Our goal is to create a fair, fun, and unique shopping experience on the blockchain. In order to do that we have to address volatility. For those who do not know, volatility is a word associated with the price of something. A volatile asset like cryptocurrency does not have a stable price. It has a volatile price that is driven from the market demand.
In order to create a fair marketplace, we are backing all deals by the United States dollar.
Let me explain. In our form we have a section called “desired amount” This is a very important section of our form. It tells us how much you are looking to receive and lets us know if making a deal with you (our customer/ seller).
If you would like to be paid in a certain crypto you are welcome to fill the “desired amount” section with the desired amount of crypto(s) you would like. What we do with this number is the following.
Because our service is backed by the dollar to avoid volatility we will pay you that agreed upon amount in the united states dollar amount.

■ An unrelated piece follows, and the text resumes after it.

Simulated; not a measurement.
{"formula": "CuNi2(SeO3)2Cl2", "space_group": "C2/m", "property": "effective masses", "method": {"name": "r²SCAN+U+rVV10 without spin–orbit coupling or phonons, as the bare bands' conductivity masses, averaged over each edge's carriers at 300 K", "program": "The DFT code and BoltzTraP2 26.3.1"}, "notes": ["A carrier's mass is the harmonic mean over directions.", "The distance to the next band is the least at one k-point, among the states within 0.1 eV of the edge.", "The moments are held in their order, which a real crystal may have lost at 300 K. Another order, even of nearly the same energy, can halve or double a heavy mass.", "Values are capped at 50 mₑ. A heavier mass is only rough, and the interpolation's noise can make it far too light.", "These masses can depend strongly on the U, and with the same U two codes differed by a quarter in one of our tests. Real carriers in such a crystal may hop as small polarons, which are left out.", "The remaining notes are on the crystal's structure and ground state.", "r²SCAN binds monovalent Cu in oxides too weakly against divalent Cu and the metal, by about 0.1 eV for each Cu atom in our test against measurement. So it makes Cu₂O unstable against CuO and Cu, though the real one is stable.", "r²SCAN+U+rVV10 can choose the wrong magnetic order, or give one to a crystal that really has none."], "caution": "Some of these results are doubtful; see the notes after them.", "structure": {"cell": {"a": 9.229, "b": 6.391, "c": 6.921, "beta": 116.04}, "sites": [["Cu", "2a", 0, 0, 0], ["Ni", "4i", 0.4737, 0, 0.2197], ["Se", "4i", 0.1458, 0, 0.7235], ["Cl", "4i", 0.3084, 0, 0.4013], ["O", "4i", 0.3458, 0, 0.8857], ["O", "8j", 0.0671, 0.1869, 0.833]], "relaxed_in": "r²SCAN+U+rVV10 (U = 2.4 eV on Ni)", "starting_structure": "a calculated one from the Open Quantum Materials Database"}, "values": {"electron_mass_mₑ": 26, "electron_masses_by_direction_mₑ": {"at 4° from c": 13, "along b": 34, "at 4° from the normal to the bc plane": "over 50"}, "electron_density_of_states_mass_mₑ": 13, "effective_density_of_conduction_states_at_300_K_per_cm3": 1.2e+21, "distance_to_the_next_conduction_band_of_its_spin_eV": 1.39, "hole_mass_mₑ": 2.3, "hole_masses_by_direction_mₑ": {"along b": 0.96, "along c": 3.9, "normal to the bc plane": "over 50"}, "hole_density_of_states_mass_mₑ": 4.1, "effective_density_of_valence_states_at_300_K_per_cm3": 2.1e+20, "distance_to_the_next_valence_band_of_its_spin_eV": 0.23}, "ground_state": {"method": "r²SCAN+U+rVV10", "program": "dft", "energy_above_hull_meV_per_atom": 28, "magnetic_order": "antiferromagnetic"}, "notes_on_the_results": {"notes": ["Electrons: 13.3 mₑ at 4° from c, 33.9 along b and 110 at 4° from the normal to the bc plane, with a harmonic mean of 26.5. Their density-of-states mass, with all bands and valleys, is 13.2 mₑ. At the edge's own wavevector, the next band of its spin lies 1.59 eV higher. Among the states within 0.1 eV of the edge, that vertical distance falls to about 1.39 eV.", "Holes: 0.96 mₑ along b, 3.86 along c and 530 normal to the bc plane, with a harmonic mean of 2.29. Their density-of-states mass, with all bands and valleys, is 4.09 mₑ. At the edge's own wavevector, the next band of its spin lies 0.34 eV lower. Among the states within 0.1 eV of the edge, that vertical distance falls to about 0.23 eV.", "The gap of these bands, 1.60 eV, is well under HSE06's, 3.53, but HSE06 can overstate the gaps of such compounds, so either may be the nearer.", "The magnetic cell is twice as large as the crystal's primitive cell. That folds the bands, so the next band can be the same one, brought from another wavevector.", "The remaining notes are on the crystal's structure and ground state.", "The crystal's strongest bonds, judged by their lengths, formed layers before its relaxation, and now form a three-dimensional network.", "The crystal has moments on Cu, which has no U, and in our tests on such compounds the gap in r²SCAN+U+rVV10 was typically a third of HSE06's."], "on_the_method": {"known_error": "We have no test on magnets or on bands as narrow as its electrons', whose masses depend strongly on the functional and the U, and whose real carriers often hop as small polarons."}}, "run_times": {"this_property": ["r²SCAN+U+rVV10 single point with band energies, 5 runs (26 atoms, 96 k-points, spin-polarised): from 71 s (bands at 118 k-points) to 2.9 min (bands at 320 k-points) on 16 vCPUs (Intel Xeon), summing to 9.8 min.", "BoltzTraP2, band interpolation and Boltzmann transport (26 atoms, 10 bands, 382 irreducible k-points): 5 s on 4 vCPUs (Intel Xeon).", "Together these used 2.6 vCPU-hours."]}}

For example, Let’s say you would like 50 xlm for an old video game. We will see how much 50 xlm is at the time and ping that price to it.
Here how that process works.
If 50 xlm is worth $50 and we agree to pay you that amount we will pay you $50 worth of xlm no matter the price of xlm.
This way if the price of xlm goes down you will still receive that amount. $50 (in the example)
If the price goes up it is unfair for us to pay more for your item even. For example, if the price of xlm doubles in 2 days it would be unfair for us to pay you as if the item did as well.
All deals will be made in the united states dollar amount at the time of the deal.